Concerning Your Career

Employment Tips for Open Systems Professionals

MIS and the Virtual Office

By Jim Johnson

As telecommuting becomes widespread, IT users of all types must come to terms with the reality of the virtual office.

A few years ago, widespread telecommuting was just a dream. Wild-eyed enthusiasts predicted we'd all be doing it someday, while experts debated whether corporate philosophies and management inertia would ever let it emerge from special-case applications.

Significant advances in telecommuting practices have changed the debate completely. As increasing numbers of workers log in from home and neighborhood work centers and increasing numbers of want ads use it as a lure, most experts now debate not whether but when telework will become run-of-the-mill.

Many factors contribute to this long-awaited embrace of telecommuting. It helps organizations get by with less space and fewer desks. It's also easier to fend off "brain drain" by offering it as a perk to the more senior people. Compulsory compliance with the new family leave act and other shifts in social values are inclining employers to be more willing to experiment. And of course, the World Wide Web has raised everyone's awareness of the Internet and the telecommunications possibilities that go along with it.

But what's going on behind the scenes? How is MIS impacted by increasing numbers of users depending on communications to substitute for their physical presence? And is telecommuting a viable option for MIS staffers themselves? (For more on this topic, see Member Views and Friends or Foes.)

Supporting Telecommuters

Several years ago I did some research on telecommuting among federal workers; I was surprised to find that many of them used primarily voice phone calls and faxes to do what was essentially remote paper-pushing. Computer use was limited to laptops and employees' personal systems, and dial-ins were to a mainframe running CTOS; no client/server was involved. Although this kind of telecommuting may now seem quite backward, it successfully demonstrated not only that accounting, payroll, customer relations, technical support and other traditional IS functions can be reliably delegated to telecommuters, but it may not require heavy capital investments to do so. However, it also conveniently skirted a number of critical issues that today's "digital telecommuters" must face, including training, implementation costs and data security.

——————

■ **Tasks to complete**
[1] According to the telecommuting article, what has raised everyone's awareness of the Internet and the telecommunications possibilities that go along with it?
[2] Please decide whether each statement agrees with the telecommuting article, answering yes or no and quoting the deciding words exactly: (a) Telecommuting lets organizations manage with less space. (b) Most experts now debate whether telework will become run-of-the-mill, rather than when. (c) The dial-ins in the research on federal workers were to a mainframe running CTOS.

■ **Data section**
——————

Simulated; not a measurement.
{"formula": "Cu2AuAl2", "space_group": "C2/m", "property": "relaxed structure and formation energy", "method": {"name": "r²SCAN", "program": "our DFT code", "known_error": "On alloys and other crystals with few anions or none in our tests, it missed measured formation enthalpies by 0.05 eV per atom and volumes by 1.5% on average. Its competing phases and elements may have used any of our builds. Put on one zero, their energies agreed within 0.13 meV per atom in nine of ten, but about one magnetic run in fifty ended in another state."}, "notes": ["The values with spin–orbit coupling rest on a further run, with no atom moved. All the others leave it out. In our tests on six compounds, our DFT code and VASP differed by 0.01 eV per atom on average in the coupling's effect on the formation energy.", "The hull is built from a list of measured and predicted phases of these elements, in the same method. Most of those were relaxed by a learned potential and then loosely by DFT, which in a few left the potential's cell as it was.", "In our tests the cohesive energies of 22 transition metals missed by 0.4 eV per atom on average, and a compound carries its elements' errors in proportion.", "The states at the Fermi level are averaged over about 0.1 eV.", "The formation energy is relative to fcc Cu, fcc Au and fcc Al.", "Our list of phases has no other structure of this formula, so none was compared."], "caution": "Some of these results are doubtful; see the notes after them.", "structure": {"cell": {"a": 8.507, "b": 3.49, "c": 6.432, "beta": 133.43}, "sites": [["Cu", "4i", 0.19, 0, 0.5859], ["Au", "2a", 0, 0, 0], ["Al", "4i", 0.4121, 0, 0.2237]], "relaxed_in": "r²SCAN", "before_relaxation": {"source": "a calculated one from the Alexandria database", "space_group": "C2/m", "cell": {"a": 7.861, "b": 4.086, "c": 5.509, "beta": 125.66}, "sites": [["Cu", "4i", 0.1943, 0, 0.6], ["Au", "2a", 0, 0, 0], ["Al", "4i", 0.4049, 0, 0.2057]]}}, "values": {"formation_energy_eV_per_atom": -0.244, "energy_above_hull_meV_per_atom": 72, "cohesive_energy_eV_per_atom": 3.92, "band_gap_eV": 0.0, "states_at_fermi_level_per_eV_per_atom": 0.2, "unenhanced_sommerfeld_coefficient_mJ_per_K2_per_mol_of_atoms": 0.47, "density_g_per_cm3": 9.05, "volume_Å3_per_atom": 13.87, "magnetic_order": "none", "formation_energy_with_spin_orbit_eV_per_atom": -0.258, "band_gap_with_spin_orbit_eV": 0.0, "states_at_fermi_level_with_spin_orbit_per_eV_per_atom": 0.2, "dimensions_of_bonding": 3, "is_polar": false, "nearest_neighbours_Å": {"Cu–Al": 2.55, "Au–Al": 2.67}, "neighbours": {"Cu": "6 Al (5 at 2.55 to 2.69 and 1 at 3.12 Å), 3 Cu (1 at 2.60 and 2 at 2.62 Å) and 3 Au (2 at 2.73 and 1 at 2.91 Å)", "Au": "6 Al (4 at 2.67 and 2 at 2.72 Å) and 6 Cu (4 at 2.73 and 2 at 2.91 Å) [cuboctahedron]", "Al": "6 Cu (5 at 2.55 to 2.69 and 1 at 3.12 Å), 3 Au (2 at 2.67 and 1 at 2.72 Å) and 3 Al (1 at 2.75 and 2 at 2.83 Å)"}, "shortest_distances_of_other_pairs_Å": {"Au–Au": 3.49}, "lowest_mixture_of_other_formulas": [{"formula": "AuAl2", "space_group": "Fm-3m", "share_of_atoms": 0.36, "formation_energy_eV_per_atom": -0.483, "structure_is_from": "the Materials Project"}, {"formula": "Cu3Al", "space_group": "Pmmn", "share_of_atoms": 0.32, "formation_energy_eV_per_atom": -0.199, "structure_is_from": "the Materials Project"}, {"formula": "Cu2AuAl", "space_group": "Pmmn", "share_of_atoms": 0.32, "formation_energy_eV_per_atom": -0.245, "structure_is_by_analogy": true}], "energy_above_that_mixture_meV_per_atom": 72}, "notes_on_the_results": {"notes": ["DFT reaches this structure both by itself and after a learned potential has taken the relaxation's first steps. No distortion of lower symmetry was looked for, except any that an order of spins or orbitals brings, so the crystal may be unstable against one.", "The crystal's relaxation moved far from the starting structure.", "No lower state came from starting with parallel spins."]}, "run_times": {"relaxation_and_ground_state": ["The learned potential PET-MAD, first guess at the structure, which DFT may not use (5 atoms): 17 s on 4 vCPUs (AMD EPYC).", "Our DFT code, r²SCAN single point, 6 runs (5 atoms): from 9 s (500 k-points, light settings) to 23 s (1,296 k-points) on 4 vCPUs (Intel Xeon), summing to 1.7 min.", "Our DFT code, r²SCAN relaxation, 2 runs (5 atoms): 14 s (1,296 k-points, 6 steps) and 31 s (576 k-points, 15 steps) on 16 vCPUs.", "Our DFT code, r²SCAN relaxation, 2 runs (5 atoms, 240 k-points): 10 s (3 steps) and 23 s (11 steps) on 4 vCPUs (Intel Xeon).", "Our DFT code, r²SCAN single point with band energies (5 atoms, 672 k-points, bands at 814 k-points): 7 s on 16 vCPUs (AMD EPYC).", "Our DFT code, r²SCAN single point with density of states (5 atoms, 288 k-points, 2,304-point k-mesh for the density of states): 12 s on 16 vCPUs (Intel Xeon).", "Our DFT code, r²SCAN+SOC single point with density of states (5 atoms, 288 k-points, 2,304-point k-mesh for the density of states): 22 s on 16 vCPUs (AMD EPYC).", "Together these used 33 vCPU-minutes."]}}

1.65; C -0.32 4.18 2.55; C -0.10 4.38 4.11; C 8.87 0.50 5.27; C 9.99 -0.17 5.05; C 10.34 -1.05 3.89; C 10.63 -0.56 2.46; C 9.43 -0.52 1.54; C 8.56 0.67 1.84; C 7.50 0.41 2.92; C 7.68 0.77 4.41; C 3.78 11.00 5.93; C 2.57 10.47 6.13; C 1.44 10.86 5.24; C 1.49 10.16 3.83; C 1.88 10.92 2.55; C 3.40 10.94 2.41; C 4.18 11.86 3.35; C 3.99 12.07 4.91; C 8.30 3.67 5.41; C 7.90 4.81 5.98; C 8.10 6.09 5.26; C 7.27 6.20 3.95; C 7.95 5.95 2.58; C 7.58 4.57 2.10; C 8.43 3.48 2.70; C 9.06 3.62 4.11"}}, {"copies": 8, "per_nm²": 5.5, "mean_of_all_copies_eV": {"rev-vdW-DF2": 2.01, "r²SCAN+rVV10": 1.81, "optB88-vdW": 1.97, "RPBE": 4.57}, "in_rev-vdW-DF2": {"copies_by_their_bonds": {"C to 1 Al; C to 2 Al; H to 1 Al": 8}, "bonds_to_the_slab_Å": {"C–Al": "2.07 to 2.24", "H–Al": "1.99"}, "to_the_nearest_other_copy_Å": "2.79", "mean_bader_charge_e": -1.54, "work_function_eV": 3.31, "largest_move_of_a_slab_atom_Å": 0.49, "structure_Å": "C 2.47 11.67 5.73; C 2.76 12.91 5.31; C 2.98 13.56 3.97; C 3.30 13.06 2.53; C 2.58 12.03 1.65; C 2.25 10.60 2.10; C 1.65 10.59 3.52; C 2.27 10.43 4.94; C 2.47 5.63 5.73; C 2.76 6.86 5.31; C 2.98 7.51 3.97; C 3.30 7.01 2.53; C 2.58 5.99 1.65; C 2.25 4.56 2.10; C 1.65 4.55 3.52; C 2.27 4.39 4.94; C 8.51 11.67 5.73; C 8.81 12.91 5.31; C 9.02 13.56 3.97; C 9.34 13.06 2.53; C 8.62 12.03 1.65; C 8.29 10.60 2.10; C 7.69 10.59 3.52; C 8.32 10.43 4.94; C 8.51 5.63 5.73; C 8.81 6.86 5.31; C 9.02 7.51 3.97; C 9.34 7.01 2.53; C 8.62 5.99 1.65; C 8.29 4.56 2.10; C 7.69 4.55 3.52; C 8.32 4.39 4.94; C 5.49 9.50 5.73; C 5.79 8.27 5.31; C 6.00 7.61 3.98; C 6.32 8.11 2.53; C 5.60 9.13 1.65; C 5.27 10.57 2.10; C 4.67 10.57 3.52; C 5.30 10.74 4.94; C 5.49 3.45 5.73; C 5.79 2.22 5.31; C 6.00 1.57 3.98; C 6.32 2.07 2.53; C 5.60 3.09 1.65; C 5.27 4.52 2.10; C 4.67 4.53 3.52; C 5.30 4.69 4.94; C 11.53 9.50 5.73; C 11.83 8.26 5.31; C 12.04 7.61 3.98; C 12.36 8.11 2.53; C 11.64 9.13 1.65; C 11.31 10.57 2.10; C 10.72 10.57 3.52; C 11.34 10.74 4.94; C 11.53 3.45 5.73; C 11.83 2.22 5.31; C 12.04 1.57 3.98; C 12.36 2.07 2.53; C 11.64 3.09 1.65; C 11.31 4.52 2.10; C 10.72 4.53 3.52; C 11.34 4.69 4.94"}}], "denser_layers": "The search stopped once further copies bound over 3.5 eV more weakly than a lone one on PET-MAD. Beyond 4 in the cell further copies are unbound against cod(g) in every method, so those rows are forced packings. A real layer may saturate well before that, or take up more by rebuilding the face further.", "unevenness": "In rev-vdW-DF2 these counts lie above patches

——————

■ **Answers to the exercises**
[1] The World Wide Web.

[2]
(a) Yes: "It helps organizations get by with less space and fewer desks."
(b) No: "most experts now debate not whether but when telework will become run-of-the-mill"
(c) Yes: "dial-ins were to a mainframe running CTOS"